Redash: Improve/optimize current Dockerfile and split containers

Created on 8 Mar 2016 · 1Comment · Source: getredash/redash

Is there any reason the redash docker container runs both the app and celery?

Seems like it'd be better to break celery out into it's own container, especially since there's an official Docker Celery image: https://hub.docker.com/_/celery/

Tech Debt

Source

jeffwidman

👍1

Most helpful comment

The reason it's done the way it's done right now is because it was the shortest path to success. It should be changed, but not to separate images but rather separate containers. The workers and web server can still share the same image, just have a different command when executing.

Also, the Dockerfile should be reorganized to improve caching. For the hosted version I'm using the following Dockerfile:

FROM ubuntu:trusty

EXPOSE 5000

RUN useradd --system --comment " " --create-home redash

# Ubuntu packages
RUN apt-get update && \
    apt-get install -y python-pip python-dev curl build-essential libffi-dev sudo wget \
    # Postgres client
    libpq-dev \
    # Additional packages required for data sources:
    libssl-dev libmysqlclient-dev freetds-dev && \
    # Cleanup
    apt-get clean && \
    rm -rf /var/lib/apt/lists/*

RUN pip install -U setuptools

# Set the WORKDIR to /app so all following commands run in /app
WORKDIR /app

COPY requirements.txt requirements_dev.txt requirements_all_ds.txt ./
RUN pip install -r requirements.txt -r requirements_dev.txt -r requirements_all_ds.txt

# Adding the whole repository to the container
COPY . ./
RUN chown -R redash /app

ENTRYPOINT ["/app/bin/start"]

For example, COPYing the requirement files before copying the rest, ensures that as long as we don't change dependencies we can reuse the cached layer.

It's also simpler than the existing one because we don't install the frontend (Node.js) dependencies. But this probably should be kept for people who want to build locally.

The start script is something like the following:

#!/bin/bash
set -e

get_config() {
  ENV_NAME=${ENV_NAME:-production}

  if [ "$ENV_NAME" = "production" ]
  then
    # redacted...
  fi
}

worker() {
  WORKERS_COUNT=${WORKERS_COUNT:-2}
  QUEUES=${QUEUES:-queries,scheduled_queries,celery}

  echo "Starting $WORKERS_COUNT workers for queues: $QUEUES..."
  exec sudo -E -u redash /usr/local/bin/celery worker --app=redash.worker -c$WORKERS_COUNT -Q$QUEUES -linfo --maxtasksperchild=10 -Ofair
}

scheduler() {
  WORKERS_COUNT=${WORKERS_COUNT:-1}
  QUEUES=${QUEUES:-celery}

  echo "Starting scheduler and $WORKERS_COUNT workers for queues: $QUEUES..."

| ASSIGNMENT |
Answer these using the Redash Dockerfile thread.
(a) On what date was the issue created?
(b) Which port does the Dockerfile for the hosted version expose?
(c) What default value does the worker function in the start script give WORKERS_COUNT?

| PROVIDED MATERIAL |
{"agree": 2, "disagree": 0}, "on_each_pair's_order": {"agree": 0, "disagree": 1}}, "HSE06-D3(BJ) against r²SCAN+rVV10": {"on_each_member's_sign": {"agree": 2, "disagree": 0}, "on_each_pair's_order": {"agree": 0, "disagree": 0, "too_close_to_tell": 1}, "mean_difference": 0.075, "mean_absolute_difference_as_percent_of_the_mean_size": 5.0, "mean_absolute_difference_in_changes_between_members_as_percent_of_their_mean_size": 60.0}, "rev-vdW-DF2 against r²SCAN+rVV10": {"on_each_member's_sign": {"agree": 2, "disagree": 0}, "on_each_pair's_order": {"agree": 0, "disagree": 1}, "mean_difference": -0.075, "mean_absolute_difference_as_percent_of_the_mean_size": 5.0, "mean_absolute_difference_in_changes_between_members_as_percent_of_their_mean_size": 180.0}, "ωB97M-V against r²SCAN+rVV10": {"on_each_member's_sign": {"agree": 2, "disagree": 0}, "on_each_pair's_order": {"agree": 1, "disagree": 0}, "mean_difference": 0.19, "mean_absolute_difference_as_percent_of_the_mean_size": 12.6, "mean_absolute_difference_in_changes_between_members_as_percent_of_their_mean_size": 0.0}, "RPBE against r²SCAN+rVV10": {"on_each_member's_sign": {"agree": 2, "disagree": 0}, "on_each_pair's_order": {"agree": 0, "disagree": 1}, "mean_difference": 0.13, "mean_absolute_difference_as_percent_of_the_mean_size": 10.6, "mean_absolute_difference_in_changes_between_members_as_percent_of_their_mean_size": 640.0}}}, {"quantity": "the saddle's energy from the gas, in eV", "methods_and_checks": ["Plane-wave PAW DFT on slabs in the DFT code, with no zero-point terms. A learned potential proposed the structures, r²SCAN+rVV10 converged them, and any other method is a single point on those. Where 19 saddles from the same search were set against experiments, mostly for small molecules on silicon and metals, r²SCAN+rVV10's energy from the gas was off by 0.38 eV on average (76% of their mean size), and too low in 18. Against seven measured activation energies of eliminations from silanes, halodisilanes and germanes in the gas, r²SCAN+rVV10 with zero-point terms was off by 0.18 eV on average (8%), and missed our mark on the changes between like reactions (0.28 eV off, or about 100% of their mean size). On those molecules ωB97M-V (7%) and CCSD(T) (5%) met our marks. The highest step of one atom's removal didn't predict the measured activation energies of eight whole etches of Si and SiO₂, and missed our mark. Four of those, all by halogens or their atoms, had a stage for which no path to a stable product was found, and the other four were off by 1.0 eV on average (about 80%). RPBE has no dispersion term, so can put a state that dispersion binds, as it does a large adsorbed molecule, far too high. The methods' agreement is therefore also counted without it."], "members": [{"member": "H₂O", "note": "Its own record lists a doubt.", "r²SCAN+rVV10": 0.48, "HSE06-D3(BJ)": 0.68, "rev-vdW-DF2": 0.54, "RPBE": 1.35, "ωB97M-V": 0.75}, {"member": "none", "note": "Its own record lists a doubt.", "r²SCAN+rVV10": 1.05, "HSE06-D3(BJ)": 1.18, "rev-vdW-DF2": 0.99, "RPBE": 1.33, "ωB97M-V": 1.26}], "agreement": {"margin": 0.03, "all methods but RPBE": {"on_each_member's_sign": {"agree": 2, "disagree": 0}, "on_each_pair's_order": {"agree": 1, "disagree": 0}}, "all methods": {"on_each_member's_sign": {"agree": 2, "disagree": 0}, "on_each_pair's_order": {"agree": 0, "disagree": 0, "too_close_to_tell": 1}}, "HSE06-D3(BJ) against r²SCAN+rVV10": {"on_each_member's_sign": {"agree": 2, "disagree": 0}, "on_each_pair's_order": {"agree": 1, "disagree": 0}, "mean_difference": 0.165, "mean_absolute_difference_as_percent_of_the_mean_size": 21.6, "mean_absolute_difference_in_changes_between_members_as_percent_of_their_mean_size": 12.3}, "rev-vdW-DF2 against r²SCAN+rVV10": {"on_each_member's_sign": {"agree": 2, "disagree": 0}, "on_each_pair's_order": {"agree": 1, "disagree": 0}, "mean_difference": 0.0, "mean_absolute_difference_as_percent_of_the_mean_size": 7.8, "mean_absolute_difference_in_changes_between_members_as_percent_of_their_mean_size": 21.1}, "ωB97M-V against r²SCAN+rVV10": {"on_each_member's_sign": {"agree": 2, "disagree": 0}, "on_each_pair's_order": {"agree": 1, "disagree": 0}, "mean_difference": 0.24, "mean_absolute_difference_as_percent_of_the_mean_size": 31.4, "mean_absolute_difference_in_changes_between_members_as_percent_of_their_mean_size": 10.5}, "RPBE against r²SCAN+rVV10": {"on_each_member's_sign": {"agree": 2, "disagree": 0}, "on_each_pair's_order": {"agree": 0, "disagree": 0, "too_close_to_tell": 1}, "mean_difference": 0.575, "mean_absolute_difference_as_percent_of_the_mean_size": 75.2, "mean_absolute_difference_in_changes_between_members_as_percent_of_their_mean_size": 103.5}}}, {"quantity": "the adsorption energy, in eV", "methods_and_checks": ["Plane-wave PAW DFT on slabs in the DFT code, with no zero-point terms. A learned potential proposed the structures, r²SCAN+rVV10 converged them, and any other method is a single point on those. Where 19 saddles from the same search were set against experiments, mostly for small molecules on silicon and metals, r²SCAN+rVV10's energy from the gas was off by 0.38 eV on average (76% of their mean size), and too low in 18. Against seven measured activation energies of eliminations from silanes, halodisilanes and germanes in the gas, r²SCAN+rVV10 with zero-point terms was off by 0.18 eV on average (8%), and missed our mark on the changes between like reactions (0.28 eV off, or about 100% of their mean size). On those molecules ωB97M-V (7%) and CCSD(T) (5%) met our marks. The highest step of one atom's removal didn't predict the measured activation energies of eight whole etches of Si and SiO₂, and missed our mark. Four of those, all by halogens or their atoms, had a stage for which no path to a stable product was found, and the other four were off by 1.0 eV on average (about 80%). RPBE has no dispersion term, so can put a state that dispersion binds, as it does a large adsorbed molecule, far too high. The methods' agreement is therefore also counted without it."], "members": [{"member": "H₂O", "note": "Its own record lists a doubt.", "r²SCAN+rVV10": -1.0, "HSE06-D3(BJ)": -0.89, "rev-vdW-DF2": -0.91, "RPBE": -0.42, "ωB97M-V": -0.92}, {"member": "none", "note": "Its own record lists a doubt.", "r²SCAN+rVV10": -0.48, "HSE06-D3(BJ)": -0.41, "rev-vdW-DF2": -0.42, "RPBE": -0.17, "ωB97M-V": -0.45}], "agreement": {"margin": 0.03, "all methods but RPBE": {"on_each_member's_sign": {"agree": 2, "disagree": 0}, "on_each_pair's_order": {"agree": 1, "disagree": 0}}, "all methods": {"on_each_member's_sign": {"agree": 2, "disagree": 0}, "on_each_pair's_order": {"agree": 1, "disagree": 0}}, "HSE06-D3(BJ) against r²SCAN+rVV10": {"on_each_member's_sign": {"agree": 2, "disagree": 0}, "on_each_pair's_order": {"agree": 1, "disagree": 0}, "mean_difference": 0.09, "mean_absolute_difference_as_percent_of_the_mean_size": 12.2, "mean_absolute_difference_in_changes_between_members_as_percent_of_their_mean_size": 7.7}, "rev-vdW-DF2 against r²SCAN+rVV10": {"on_each_member's_sign": {"agree": 2, "disagree": 0}, "on_each_pair's_order": {"agree": 1, "disagree": 0}, "mean_difference": 0.075, "mean_absolute_difference_as_percent_of_the_mean_size": 10.1, "mean_absolute_difference_in_changes_between_members_as_percent_of_their_mean_size": 5.8}, "ωB97M-V against r²SCAN+rVV10": {"on_each_member's_sign": {"agree": 2, "disagree": 0}, "on_each_pair's_order": {"agree": 1, "disagree": 0}, "mean_difference": 0.055, "mean_absolute_difference_as_percent_of_the_mean_size": 7.4, "mean_absolute_difference_in_changes_between_members_as_percent_of_their_mean_size": 9.6}, "RPBE against r²SCAN+rVV10": {"on_each_member's_sign": {"agree": 2, "disagree": 0}, "on_each_pair's_order": {"agree": 1, "disagree": 0}, "mean_difference": 0.445, "mean_absolute_difference_as_percent_of_the_mean_size": 60.1, "mean_absolute_difference_in_changes_between_members_as_percent_of_their_mean_size": 51.9}}}, {"quantity": "the reaction energy, in eV", "methods_and_checks": ["Plane-wave PAW DFT on slabs in the DFT code, with no zero-point terms. A learned potential proposed the structures, r²SCAN+rVV10 converged them, and any other method is a single point on those. Where 19 saddles from the same search were set against experiments, mostly for small molecules on silicon and metals, r²SCAN+rVV10's energy from the gas was off by 0.38 eV on average (76% of their mean size), and too low in 18. Against seven measured activation energies of eliminations from silanes, halodisilanes and germanes in the gas, r²SCAN+rVV10 with zero-point terms was off by 0.18 eV on average (8%), and missed our mark on the changes between like reactions (0.28 eV off, or about 100% of their mean size). On those molecules ωB97M-V (7%) and CCSD(T) (5%) met our marks. The highest step of one atom's removal didn't predict the measured activation energies of eight whole etches of Si and SiO₂, and missed our mark. Four of those, all by halogens or their atoms, had a stage for which no path to a stable product was found, and the other four were off by 1.0 eV on average (about 80%). RPBE has no dispersion term, so can put a state that dispersion binds, as it does a large adsorbed molecule, far too high. The methods' agreement is therefore also counted without it. A relay comes back unchanged, so it can't change this energy. Any differences here only show which forms of the surface and the product each case's search found."], "members": [{"member": "H₂O", "note": "Its own record lists a doubt.", "r²SCAN+rVV10": -0.82, "HSE06-D3(BJ)": -0.62, "rev-vdW-DF2": -0.69, "RPBE": -0.28, "ωB97M-V": -0.85}, {"member": "none", "note": "Its own record lists a doubt.", "r²SCAN+rVV10": -0.82, "HSE06-D3(BJ)": -0.61, "rev-vdW-DF2": -0.69, "RPBE": -0.28, "ωB97M-V": -0.85}], "agreement": {"margin": 0.03, "all methods but RPBE": {"on_each_member's_sign": {"agree": 2, "disagree": 0}, "on_each_pair's_order": {"agree": 0, "disagree": 0, "too_close_to_tell": 1}}, "all methods": {"on_each_member's_sign": {"agree": 2, "disagree": 0}, "on_each_pair's_order": {"agree": 0, "disagree": 0, "too_close_to_tell": 1}}, "HSE06-D3(BJ) against r²SCAN+rVV10": {"on_each_member's_sign": {"agree": 2, "disagree": 0}, "on_each_pair's_order": {"agree": 0, "disagree": 0, "too_close_to_tell": 1}, "mean_difference": 0.205, "mean_absolute_difference_as_percent_of_the_mean_size": 25.0, "mean_absolute_difference_in_changes_between_members_as_percent_of_their_mean_size": null}, "rev-vdW-DF2 against r²SCAN+rVV10": {"on_each_member's_sign": {"agree": 2, "disagree": 0}, "on_each_pair's_order": {"agree": 0, "disagree": 0, "too_close_to_tell": 1}, "mean_difference": 0.13, "mean_absolute_difference_as_percent_of_the_mean_size": 15.9, "mean_absolute_difference_in_changes_between_members_as_percent_of_their_mean_size": null}, "ωB97M-V against r²SCAN+rVV10": {"on_each_member's_sign": {"agree": 2, "disagree": 0}, "on_each_pair's_order": {"agree": 0, "disagree": 0, "too_close_to_tell": 1}, "mean_difference": -0.03, "mean_absolute_difference_as_percent_of_the_mean_size": 3.7, "mean_absolute_difference_in_changes_between_members_as_percent_of_their_mean_size": null}, "RPBE against r²SCAN+rVV10": {"on_each_member's_sign": {"agree": 2, "disagree": 0}, "on_each_pair's_order": {"agree": 0, "disagree": 0, "too_close_to_tell": 1}, "mean_difference": 0.54, "mean_absolute_difference_as_percent_of_the_mean_size": 65.9, "mean_absolute_difference_in_changes_between_members_as_percent_of_their_mean_size": null}}}]}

| WRITTEN RESPONSE |
(a) 8 Mar 2016
(b) 5000
(c) 2